MORE HONORABLE
I like to figure things out. I like to analyze situations in order to find the why behind the what. The question is - is that always possible and does it always honor God? The Lord recently used a situation in my life to teach me the answer to that question. Something I had convinced myself was true turned out not to be and I was left with the same denied desire and the same nagging question, but now intensified - What's going on God? Why? What am I going to do? It seemed there were only two options - descend into melancholy self-pity and indulge in a good cry or try to analyze the situation and figure out what God was doing. As I stood there wondering what to do another option was presented to me by that still, small Voice. Faith. I suddenly pictured Mary and remembered her response to the angel Gabriel's pronouncement - "Behold, the bondslave of the Lord; be it done to me according to your word." It is more honorable to accept the will of the Lord with utmost faith and trust than to figure it out.

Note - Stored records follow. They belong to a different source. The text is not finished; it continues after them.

PBEsol ΔSCF on r2SCAN+rVV10 geometries gives a Cl atom (bonded to Al) of intact adsorbed AlMe2Cl on amorphous SiO₂ surface at a coverage of 4.1 Si-CH₃ groups per nm² (coverage = 0.69/nm2) (remark: its lab check passed, but had no case like this; one small patch, and a learned potential made the glass) a binding energy Eb of the chlorine 2p3/2 level with respect to the vacuum level of the surface without adsorbates (calibrated to one measured line) of 203.27 eV.

r2SCAN ΔSCF on r2SCAN+rVV10 geometries gives an N atom (bonded to 2 C and Zr, and to Ti of the surface; N-C 1.46 Å, N-Zr 2.20 Å, N-surface Ti 2.27 Å) of intact adsorbed ZrCp(NMe2)3 on pristine TiN(100) (coverage = 0.86/nm2) (remark: its lab check passed, but had no case like this) a N 1s binding energy (referenced to the Fermi level, calibrated to one measured line) of 399.31 eV, an EB(N 1s) − EB(substrate N 1s) of 2.09 eV, an initial-state contribution to the N 1s core-level shift relative to the substrate peak of 1.10 eV and a ΔBE_final(N 1s) vs. substrate peak of 0.99 eV.

transition-state theory on optB88-vdW//r2SCAN+rVV10 gives the reaction [C6H6N]* + GaMe3 → Me* + [C6H6N]GaMe2 (GaMe3 = trimethylgallium) at a full inhibitor layer of aniline (bound by aniline + OH* → C6H6N* + H2O; 4.5 per nm²), less one molecule per cell, on amorphous Al₂O₃ with 7.2 OH/nm² (at a gas pressure of 10 Pa, in a 1.11 nm² simulation cell) (remark: not checked against measurements; an unconfirmed saddle; one patch of a glass that a learned potential made; the slab has a lower form; with estimated vibrations) a base-10 logarithm of the unimolecular rate constant from the adsorbed state in s⁻¹ at 250 °C of -3.4.

PBE0-D3(BJ)//ωB97X-D3(BJ) predicts that gaseous TeO2F2 (name: difluorodioxotellurium) (remark: this method's mean absolute error is over its lab check's limit) has an adiabatic electron affinity of 3.40 eV.

HSE06 ΔSCF on r2SCAN+rVV10 geometries gives a C atom (in C7H12HfNO; bonded to 3 H and N; one of 2 alike) of the adsorbed product of the step O-Hf(C5H5)(NMe2)2* + H2O → O-Hf(C5H5)(NMe2)(OH)* + HNMe2 (earlier: HfCp(NMe2)3 binds at O-H and loses NMe2 as HNMe2) on hydroxylated (-111) surface of monoclinic ZrO₂ with 4.5 bridging OH groups per nm² (coverage = 0.75/nm2) (remark: its lab check passed, but had no case like this; the product may have lower forms) a binding energy Eb of the carbon 1s level with respect to the vacuum level of the surface without adsorbates (calibrated to one measured line) of 290.25 eV.

r2SCAN meta-GGA predicts that an O atom (bonded to 2 In, 1 Ga and 1 Zn; 2.77 Å from the defect) at an O vacancy holding one H (charge -1; as H on metal; the missing O was bonded to 2 In and 2 Zn; nearest metals In at 1.3 Å, In at 1.7 Å, In at 2.8 Å, Zn at 3.8 Å and Ga at 3.8 Å) in amorphous In-Ga-Zn oxide (In:Ga:Zn = 3:1:2) (remark: not checked against measurements; a learned potential made the glass; metals trap two of the electrons, and in HSE06 such forms are almost never as stable as charge +1; without the cell's charged background, about 0.2 eV higher per unit of positive charge; with the core hole its sign may differ) has an initial-state contribution to the O 1s binding energy shift from the average over O atoms in the defect-free film of -0.35 eV and a defect-induced initial-state shift in the O 1s binding energy of the same atom of -0.05 eV.

r2SCAN meta-GGA gives a Zn atom (bonded to 5 O; 3.57 Å from the defect) at an O vacancy (charge +2; the missing O was bonded to 3 In and 2 Zn; nearest metals In at 2.5 Å, In at 2.5 Å, Zn at 2.5 Å, In at 2.6 Å and Zn at 2.7 Å) in amorphous ternary oxide containing indium and zinc in a mole ratio of 1 to 5 (remark: such values missed their lab check; a learned potential made the glass; the sign means little, as η is near 1) a ⁶⁷Zn C_Q of -16.5 MHz and a quadrupolar asymmetry of 0.95.

HSE06 hybrid DFT predicts that interstitial Ti in zinc-blende AlP (space group F-43m) (remark: a lower state may be missing; less sure for a partly filled d or f shell; this method missed its lab check) has a (2+/1+) level relative to the valence band maximum of 0.90 eV and a (2+/1+) level's depth below the conduction band minimum of 1.38 eV.

harmonic transition-state theory on optB88-vdW//rev-vdW-DF2 predicts that the reaction RhCp(CO)* → Rh(Cp)* + CO* on Rh(111) (remark: the same calculation in rev-vdW-DF2 missed its lab check on barriers) has a log10 kf(200 °C) in s⁻¹ of 11.4, a log10 kf(300 °C) in s⁻¹ of 11.8, a log10 kf(400 °C) in s⁻¹ of 12.1 and a log10 of the reverse reaction rate per site in s⁻¹ at unit coverages and 300 °C of 10.8.

r2SCAN + one-dimensional multiphonon theory with HSE06 coupling gives a substitutional Na impurity at the Hf site in m-HfO₂ (N↑ − N↓ equivalent to 1 μB at q = -2 and 0 μB at q = -3) (remark: one charge is never the lowest (negative U); the host also self-traps holes; from an extrapolated curve; other routes probably dominate; such values missed their lab check badly, and real capture can be far faster) a σp (direct multiphonon, 300 K, q = -3) of 1.6e-15 cm².

PBE0-D3(BJ) predicts that gaseous Ti(CH2Ph)Cl3 has a central-atom-to-ligand Ti-C distance of 2.044 Å, a central-atom-to-ligand Ti-Cl distance of 2.186 Å, a q_IAO of the central Ti of 1.24 e and a Q_Bader of the central Ti of 2.00 e.

rev-vdW-DF2 predicts that the reaction Si3H8* → SiH3SiH2SiH2* + H* on Si-terminated tetragonal MoSi2(112) has a TS Si···H distance (bond cleavage) of 1.66 Å, a magnitude of the TS imaginary frequency with the slab atoms held fixed of 205 1/cm, a total net Bader charge of the adsorbed species in the TS geometry of -0.27 e and a ΔZPE‡ (forward) of -0.08 eV.

DD-PBE0 on r2SCAN+rVV10 geometries gives Sr₄Ti₃O₁₀ in the Ruddlesden-Popper structure ((001) film at -2% biaxial strain, space group Cmce) (remark: not checked against measurements) a theoretical bandgap energy of 3.6 eV.

LAK on r2SCAN geometries predicts that an O atom (bonded to 1 In, 1 Ga and 1 Zn; 2.67 Å from the defect) at interstitial H (charge +1; as a hydroxyl; nearest metals Zn at 2.3 Å, Ga at 2.4 Å, In at 2.5 Å, In at 2.8 Å and Zn at 3.0 Å) in amorphous phase of InGaZnO₄ (3 K/ps quench) (remark: such values missed their lab check; a learned potential made the glass; includes a lasting rearrangement of the glass; the sign means little, as η is near 1) has a ¹⁷O quadrupolar coupling constant C_Q of -3.53 MHz.

PBEsol (partly with r2SCAN force constants) + T-matrix and Boltzmann transport gives Mo on Ga's site in zinc-blende GaAs (space group F-43m) (charge -1, no free-carrier scattering, 1e20 defects/cm³) (remark: the same calculation in r2SCAN missed its lab check on dopants that give free carriers; the defect's scattering is probably a little low; the change in the bonds probably reaches beyond the atoms calculated; from a small supercell, whose images affect the defect strongly; sensitive to a small gap between the defect's levels) a κL at 200 K of 41.9 W/mK, a κL at 400 K of 21.2 W/mK and a κL at 600 K of 13.9 W/mK.

r2SCAN+rVV10//rev-vdW-DF2 gives the surface reaction NO(ads) → N(ads) + O(ads) on Al-terminated Al₃Ta(110) (remark: not checked against measurements) a ΔE of reaction with adsorbates at infinite separation of -3.41 eV.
Computed values

Crystal	Symmetry	Case	lab value	Theory	Remark	Result
copper (Cu)	Fm-3m	kink site along the close-packed B step edge, with a triangular microfacet, on the (111) face, using the kinked (9 11 5) surface without reconstruction, kink separation 6.3 Å, terraces of width 7.3 Å	-	RPBE on rescaled PBEsol geometries	the same calculation in r2SCAN+rVV10 missed its lab check; not converged with the slab's thickness or the k-mesh	kink formation energy E_k 119 meV; mean thermal kink spacing x_0 (independent-kink estimate, 25 °C) 13 nm; mean thermal kink spacing x_0 (independent-kink estimate, 200 °C) 2.6 nm; mean thermal kink spacing x_0 (independent-kink estimate, 400 °C) 1.2 nm
surface reaction TiBr2* → TiBr* + Br* on the Al-terminated γ-TiAl(110) surface	-	-	-	optB88-vdW//rev-vdW-DF2	the same calculation in rev-vdW-DF2 missed its lab check	activation energy from the adsorbed reactant 0.80 eV
osmium (Os)	P63/mmc	growth-type intrinsic stacking fault (I1) on (0001), 3% tensile strain normal to the plane, including the work done against the constant normal stress	-	RPBE on r2SCAN geometries	not checked against measurements	fault energy per unit area 282 mJ/m²
YNi2Si2	I4/mmm	-	a = 3.959, c = 9.55 Å (diffraction)	DFT (PBEsol)	-	a-axis lattice constant 3.9218 angstrom; lattice constant c 9.4598 angstrom
tetragonal STO	-	substitutional Cu impurity at the Ti site (Cu_Ti), charge -1, spin 1, about C1 symmetry, nucleus: O with 2 Ti at 1.95 to 2.00 Å and 2 Sr at 2.68 to 2.69 Å, 5.84 Å from the atom with the most spin, mean of 2 alike	-	hybrid DFT (HSE06)	some of the distortion may be the host's own	p-orbital spin population in the atom's PAW sphere 0.009 electrons
otherwise H-passivated Si(001)-(2×1) surface	-	band of the bend of GeH bonded to Ge and Si (the lower in wavenumber of 2 such; one mode per cell) at the reacting site after the step GeH3* → GeH* + H2(g) (at the two atoms of one dimer (Ge-GeH3 and Ge-H)), slab model with a cell area of 2.4 nm²	-	rev-vdW-DF2	not checked against measurements; the product may have lower forms	out-of-plane IR intensity per cell 0.2 km/mol
the gas-phase reaction Sn(OEt)4 → Sn(OEt)3 + OEt	-	-	-	r2SCAN-D4//PBE0-D3(BJ)	not checked against measurements	bond dissociation enthalpy (BDE) at 298 K 281.8 kJ mol⁻¹
SiO2 on (111)-oriented Si	-	Si dangling bond (backed by three Si, a centre of the Pb family) near the interface, z = 0.8 Å into Si, with z = 0 at interface 2	-	DFT (r2SCAN)	one site in one model; the same calculation in HSE06 failed its lab check	U_eff = E(q+1) + E(q−1) − 2E(q) at q = 0 0.86 eV
OsAl	Pm-3m	off-center N_Al	-	DFT (PBEsol)	not checked against measurements	ΔE_f relative to the most stable N site (Os-rich limit set by E_f = 0 for a native defect) 1.60 eV; ΔE_f relative to the most stable N site (Al-rich limit set by E_f = 0 for a native defect) 2.67 eV; ΔE_f relative to the most stable N site (midpoint chemical potentials) 2.14 eV
gas-phase ion-pair formation e⁻ + SiF4(PMe3) → SiF3(PMe3)⁺ + F⁻ + e⁻	-	-	-	r2SCAN-D4//ωB97X-D3(BJ)	not checked against measurements	thermochemical onset at 0 K 8.06 eV
amorphous InGaZnO4	-	Zn atom (bonded to 4 O; 3.55 Å from the defect) at an O vacancy holding one H (charge +1; as H on metal; the missing O was bonded to 1 Ga and 2 Zn; nearest metals Zn at 1.8 Å, Zn at 2.6 Å, Ga at 3.5 Å, Zn at 3.6 Å and Zn at 3.6 Å)	-	LAK on r2SCAN geometries	such values missed their lab check; a learned potential made the glass; includes a lasting rearrangement of the glass	⁶⁷Zn C_Q 37.8 MHz
gas-phase dissociation PH2Me → PHMe + H	-	-	-	PBE0-D3(BJ)//ωB97X-D3(BJ)	not checked against measurements	bond strength (BDE, 0 K) 3.29 eV
CH2⁺ + N dissociation channel of the isolated, rearranged H2CN⁺ ion	-	parent molecule: methaniminyl radical	-	ωB97M-V//ωB97X-D3(BJ)	not checked against measurements	ΔE_diss(0 K) 9.39 eV
bare Ru(0001) surface	-	O atom (bonded to C, and to Ru of the surface; one of 2 alike) of intact adsorbed RuCpEt(CO)2, coverage = 0.99/nm2	-	PBEsol ΔSCF on r2SCAN+rVV10 geometries	not checked against measurements; at best metastable, as a reacted form is lower	core-level O 1s binding-energy shift (relative to O bonded to C in gaseous RuCpEt(CO)2, after adding the adsorbate-free surface's work function) -2.62 eV
one Fe atom on free-standing pristine monolayer 1T-ZrS2	-	at the transition state for passing through	-	r2SCAN+rVV10	-	out-of-plane distance from the center plane of the sheet 0.20 angstrom; Q_B(Fe) 0.49 e; Hirshfeld magnetic moment of Fe 2.49 μB; total spin moment of the cell 2 μB; nearest-neighbor Fe–S distance 2.18 angstrom; nearest-neighbor Fe–Zr distance 2.48 angstrom
Y-doped polar orthorhombic ZrO2 (Pca2₁) with Y on 6.25% of cation sites and charge-compensating vacancies on 1.56% of O sites	-	Zr30Y2O63 SQS (one configuration), (001) film, in-plane strain -2% biaxial, single domain, long axis labelled 1, polarization axis labelled 3 with its sense taken from the fluorite parent	-	r2SCAN+rVV10	-	clamped-ion elastic stiffness C33 435 GPa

First-principles data

compound, space group, case, measured, method, remark, result
HfSrO3, R3m, -, HfSrO3 (perovskite): density 7.74 g/cm³ (from unit-cell volume), DFT (PBE), -, density 7.278 g/cm³; lattice constant a 5.864 Å; lattice constant c 7.219 Å; mean distance from the Hf site to its 6 nearest neighbours 2.079 Å
4H-SnSe2, P63mc, -, "SnSe2 (trigonal, P-3m1): density 6.01 g/cm³", PBE+D3(BJ), -, density 6.000 g/cm³; mean distance to the nearest neighbour 2.732 Å; lattice constant a 3.839 Å; lattice constant c 12.00 Å; mean distance from the Se site to its 3 nearest neighbours 2.733 Å
AuNaO2, Cmcm, -, -, DFT (PBEsol), -, density 7.072 g/cm³; mean distance to the nearest neighbour 2.091 Å; lattice constant a 3.592 Å; lattice constant b 11.21 Å; lattice constant c 5.877 Å; mean distance from the Na site to its 9 nearest neighbours 2.678 Å
Zn2AsBr, R3m, -, -, DFT-LDA, -, density 5.021 g/cm³; mean distance to the nearest neighbour 2.402 Å; lattice constant a 4.058 Å; lattice constant c 19.87 Å; mean distance from the Zn site to its first shell of neighbours 2.341 Å
Sn3Se4Te2, P3m1, -, -, rVV10, -, density 5.911 g/cm³; mean distance to the nearest neighbour 2.859 Å; lattice constant a 4.019 Å; lattice constant c 18.62 Å; mean distance from the Sn site to its 6 nearest neighbours 2.879 Å
CdBaOTe, Cmcm, -, -, rev-vdW-DF2, -, density 6.335 g/cm³; mean distance to the nearest neighbour 2.535 Å; lattice constant a 4.380 Å; lattice constant b 14.63 Å; lattice constant c 6.433 Å; mean distance from the Ba site to its 4 nearest neighbours 2.992 Å
Sc, Im-3m, -, "a = 3.752 Å (β, bcc, 1623 K); Sc (hexagonal close packed, P63/mmc): density 2.989 g/cm³ (298 K)", DFT (PBEsol), -, density 3.128 g/cm³; mean distance to the nearest neighbour 3.141 Å; lattice constant a 3.627 Å; shortest distance from Sc to another atom 3.141 Å
NiAs-type PtSb, P6_3/mmc, -, "a = 4.14, c = 5.48 Å (NiAs type (B8))", DFT (PBEsol), -, density 12.79 g/cm³; mean distance to the nearest neighbour 2.751 Å; lattice constant a 4.166 Å; lattice constant c 5.471 Å; mean distance from the Pt site to its 8 nearest neighbours 2.759 Å
BiTiLaKO6, F-43m, -, -, DFT (PBEsol), -, density 6.427 g/cm³; mean distance to the nearest neighbour 2.148 Å; lattice constant a 8.186 Å; mean distance from the Ti site to its 6 nearest neighbours 1.932 Å
Si3GeO8, C2/m, -, -, DFT (PBE), -, density 4.667 g/cm³; mean distance to the nearest neighbour 1.788 Å; lattice constant a 8.575 Å; lattice constant b 5.499 Å; lattice constant c 4.299 Å; β of the conventional cell 90.50 °
SnMgH3, Cmcm, -, -, DFT (PBEsol), -, density 4.034 g/cm³; mean distance to the nearest neighbour 2.015 Å; lattice constant a 3.852 Å; lattice constant b 12.86 Å; lattice constant c 4.856 Å; mean distance from the Sn site to its 7 nearest neighbours 2.298 Å
AsTaO4, Pnna, -, -, DFT (PBE), -, density 6.418 g/cm³; mean distance to the nearest neighbour 1.868 Å; lattice constant a 5.517 Å; lattice constant b 11.85 Å; lattice constant c 5.065 Å; mean distance from the Ta site to its 2 nearest neighbours 1.894 Å
PtTiTe4, P2/m, -, -, PBE+D3(BJ), -, density 8.190 g/cm³; mean distance to the nearest neighbour 2.723 Å; lattice constant a 5.820 Å; lattice constant b 3.912 Å; lattice constant c 6.708 Å; β of the conventional cell 90.48 °
GeSi3, Fmm2, -, -, DFT (PBEsol), -, density 2.988 g/cm³; mean distance to the nearest neighbour 2.360 Å; lattice constant a 3.874 Å; lattice constant b 9.432 Å; lattice constant c 9.544 Å; mean distance from the Ge site to its 4 nearest neighbours 2.403 Å
Sb2Ga3N3As2, R3m, -, -, rev-vdW-DF2, -, density 6.313 g/cm³; mean distance to the nearest neighbour 2.108 Å; lattice constant a 3.185 Å; lattice constant c 57.90 Å; mean distance from the Sb site to its first shell of neighbours 2.175 Å
AlGaSeO6, P-42_1m, -, -, DFT (PBE), -, density 5.196 g/cm³; mean distance to the nearest neighbour 1.856 Å; lattice constant a 4.472 Å; lattice constant c 8.683 Å; mean distance from the Se site to its 6 nearest neighbours 1.834 Å
GeFe2O4, Fd-3m, +2.4% biaxial strain in the (110) plane, "unstrained GeFe2O4 (spinel, Fd-3m): density 5.55 g/cm³", DFT (PBEsol), -, density 5.570 g/cm³; mean distance to the nearest neighbour 1.883 Å; shortest distance from Ge to its first shell of neighbours 1.795 Å; longest distance from Ge to its first shell of neighbours 1.797 Å; strain normal to the (110) plane -2.719 %
Ru3NbTa2, P4/mmm, -, -, DFT (PBEsol), -, density 13.46 g/cm³; mean distance to the nearest neighbour 2.685 Å; lattice constant a 3.043 Å; lattice constant c 10.10 Å; mean distance from the Ta site to its 8 nearest neighbours 2.682 Å
In5AlN4As2, Cm, -, -, DFT (PBEsol), -, density 6.136 g/cm³; mean distance to the nearest neighbour 2.146 Å; lattice constant a 6.413 Å; lattice constant b 11.23 Å; lattice constant c 6.443 Å; β of the conventional cell 109.8 °
Ba2PbSnO6, Fm-3m, -, -, DFT (PBEsol), -, density 7.784 g/cm³; mean distance to the nearest neighbour 2.248 Å; lattice constant a 8.408 Å; mean distance from the Pb site to its 6 nearest neighbours 2.149 Å
InFeO3, R32, -, -, DFT (PBEsol), -, density 6.442 g/cm³; mean distance to the nearest neighbour 2.023 Å; lattice constant a 5.274 Å; lattice constant c 14.04 Å; mean distance from the In site to its 6 nearest neighbours 2.188 Å
CuHgCl4, P-4m2, -, -, PBE+D3(BJ), -, density 4.395 g/cm³; mean distance to the nearest neighbour 2.391 Å; lattice constant a 4.031 Å; lattice constant c 9.440 Å; mean distance from the Cu site to its 4 nearest neighbours 2.251 Å
FeGe2, Fmmm, -, "FeGe2 (tetragonal, I4/mcm): density 7.7 g/cm³", DFT (PBE), -, density 7.737 g/cm³; mean distance to the nearest neighbour 2.524 Å; lattice constant a 4.936 Å; lattice constant b 8.360 Å; lattice constant c 8.368 Å; mean distance from the Ge site to its 15 nearest neighbours 2.909 Å
Mn2SeTe, P-6m2, -, -, DFT (PBE), not the ground state, density 6.212 g/cm³; mean distance to the nearest neighbour 2.738 Å; lattice constant a 3.997 Å; lattice constant c 6.113 Å; mean distance from the Mn site to its 8 nearest neighbours 2.841 Å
DFT results

With PET-OMat-S (machine-learned potential), we obtain for a neutral Al-on-Ga antisite (site 1 of 2) in In2GaAlN4 (P3m1) (48-atom cell, from the pure elements) a defect formation energy of -1.7 eV.
Calculations on a neutral S-on-Cd antisite in CdHgSTe (P3m1) (36-atom cell, from the pure elements) with DFT-PBEsol (remark: doubtful) yield a defect formation energy of 2.3 eV.
Calculations on the neutral point defect V(N) in rocksalt HfN (N-rich limit, 32-atom supercell) with SevenNet-0 (machine-learned potential) yield a defect formation energy of 2.9 eV.
Calculations on the neutral point defect Ge(Si) (site 4 of 5) in ordered Sn0.0625Ge0.0625Si0.875 (P-42m, No. 111) (pure-element reservoirs, 32-atom supercell) with DFT (LDA) (remark: doubtful: it includes the strain energy of another functional's geometry) yield a defect formation energy of 0.0 eV.
Calculations on the neutral point defect V(As) in WZ AlAs (As-rich limit, 48-atom supercell) with DFT-PBE yield a defect formation energy of 4.1 eV.
Calculations on the neutral point defect V(Nb) in NbO2 (I4_1/a, No. 88) (Nb-rich limit, 24-atom supercell) with r2SCAN+rVV10 (remark: doubtful: it includes the strain energy of another functional's geometry) yield a defect formation energy of 3.2 eV.
With DFT-PBE, we obtain for the neutral point defect V(Al) in HfAl (P4/mmm, No. 123) (Al-rich limit, 32-atom supercell) a defect formation energy of 2.5 eV.
With SCAN, we obtain for a neutral Si vacancy (site 1 of 2) in Pd6GeSi2 (P3) (27-atom cell, from the pure elements) (remark: doubtful: it includes the strain energy of another functional's geometry) a defect formation energy of 3.0 eV.
Calculations on the neutral point defect P(Mo) in MoPO5 (P4/n, No. 85) (pure-element reservoirs, 28-atom supercell) with DFT-PBEsol yield a defect formation energy of 2.0 eV.
With PET-MAD-S 1.6 (machine-learned potential), we obtain for a neutral As vacancy in Sr2AsF (P4/mmm) (under -3% of biaxial strain in the (001) plane (on the ordered crystal's own axes), 32-atom cell, from the pure elements) a defect formation energy of 4.8 eV.
With MACE-MPA-0 (machine-learned potential), we obtain for a neutral Ga vacancy in InGa2P3 (I-4m2) (30-atom cell, from the pure elements) a defect formation energy of 2.7 eV.
Calculations on the neutral point defect V(As) (site 4 of 4) in ordered In0.8Al0.2As0.8Sb0.2 (Cm, No. 8) (pure-element reservoirs, 30-atom supercell) with PET-OMat-S (machine-learned potential) yield a defect formation energy of 2.2 eV.
Calculations on the neutral point defect V(N) in ε-TaN (P-62m, No. 189) (Ta-rich limit, 36-atom supercell) with DFT-PBE yield a defect formation energy of 0.9 eV.
With SevenNet-l3i5 (machine-learned potential), we obtain for the neutral point defect V(O) (6-fold site) in orthorhombic KNbO3 (pure-element reservoirs, 30-atom supercell) a defect formation energy of 4.7 eV.
With PET-MAD-S 1.6 (machine-learned potential), we obtain for the neutral point defect V(Nb) (site 1 of 4) in ordered Ta0.125Nb0.875N (Fmm2, No. 42) (pure-element reservoirs, 32-atom supercell) a defect formation energy of 2.9 eV.
With PBE+D3(BJ), we obtain for the neutral point defect Se(Ge) (site 1 of 2) in a sheet of GeAsSe (pure-element reservoirs, 24-atom supercell) a defect formation energy of 2.0 eV.
With DFT (LDA), we obtain for the neutral point defect V(N) in BaC2N2S2 (C2/c, No. 15) (pure-element reservoirs, 28-atom supercell) (remark: doubtful: it includes the strain energy of another functional's geometry) a defect formation energy of 4.0 eV.
With DFT (LDA), we obtain for a neutral Se vacancy in CrSe2 (P63/mmc) (under +1% of biaxial strain in the (0001) plane, 24-atom cell, Se-rich) (remark: doubtful: it includes the strain energy of another functional's geometry) a defect formation energy of 2.9 eV.
Calculations on the neutral point defect V(S) in ordered Sn0.5Ge0.5S0.5Se0.5 (R3m, No. 160) (pure-element reservoirs, 28-atom supercell) with WC (remark: doubtful: it includes the strain energy of another functional's geometry) yield a defect formation energy of 2.2 eV.
Calculations on the neutral point defect V(S) (site 3 of 3) in 6H-ZnS (Zn-rich limit, 36-atom supercell) with SevenNet-l3i5 (machine-learned potential) yield a defect formation energy of 2.5 eV.
With LAK, we obtain for a neutral Cu interstitial in Rb2PtI6 (Fm-3m) (36-atom cell, from the pure elements) (remark: doubtful: it includes the strain energy of another functional's geometry) a defect formation energy of 0.7 eV.
With DFT (LDA), we obtain for a neutral Te interstitial in PtTe2 (P-3m1) (27-atom cell, Pt-rich) (remark: doubtful: it includes the strain energy of another functional's geometry) a defect formation energy of 3.0 eV.
Calculations on the neutral point defect O(i) in TaW3S4Se4 (P3m1, No. 156) (pure-element reservoirs, 36-atom supercell) with PBE+D3(BJ) yield a defect formation energy of -0.7 eV.
With DFT-PBEsol, we obtain for the neutral point defect V(As) (site 1 of 4) in ordered Ga0.75Al0.25As (P3m1, No. 156) (pure-element reservoirs, 32-atom supercell) (remark: doubtful: it includes the strain energy of another functional's geometry) a defect formation energy of 3.8 eV.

Since that day, only a couple weeks ago, I've been thinking more about people in the Bible who exemplified the faith of Mary and, on the contrary, people who tried to figure things out. The first place I went was the book of Job. Job started out with courageous faith - "The Lord gave and the Lord has taken away. Blessed be the name of the Lord," and was praised for it. But his friends were the ones trying to analyze the situation. They were not praised (see Job 42). Then I thought of Abraham and the others who are praised for their faith in Hebrews 11. Abraham offered up Isaac without trying to figure out why. Joseph didn't try to figure out what God was doing when he was sold into slavery in Egypt. He trusted God. Joshua and the Israelites marched around Jericho as God had instructed without trying to analyze the situation first. There are many others. Reflecting on these examples makes me ashamed for my lack of faith. The truth is that I'd rather figure everything out and have everything neatly categorized than simply trust and believe. This is a good lesson and one that I need to continue studying because at the heart of this lesson are some similar questions - "Do I really believe in the unconditional love and acceptance of God? Do I really trust Him? Do I trust Him enough to surrender control and my supposed right to know what He's doing?"
3 comments:
What's going on God? Why? What am I going to do?
When those thoughts plague me, I go to Deut 29:29
*The secret things belong to the Lord our God; but the things that are revealed belong to us and to our children for ever, that we may do all the words of this law (way of life.)*
Hope you're feeling a bit better these days.....
Dana in Canton
Wow, Dana, that's a wonderful scripture! Thank you, as always, Meredith, for your thoughts...they always give me ideas to ponder.
Blessings,
Karen
Dana, I'm feeling fine these days. Thanks for your comments.
Karen, I'm glad to know you're pondering the same things. Cute picture by your comment, by the way.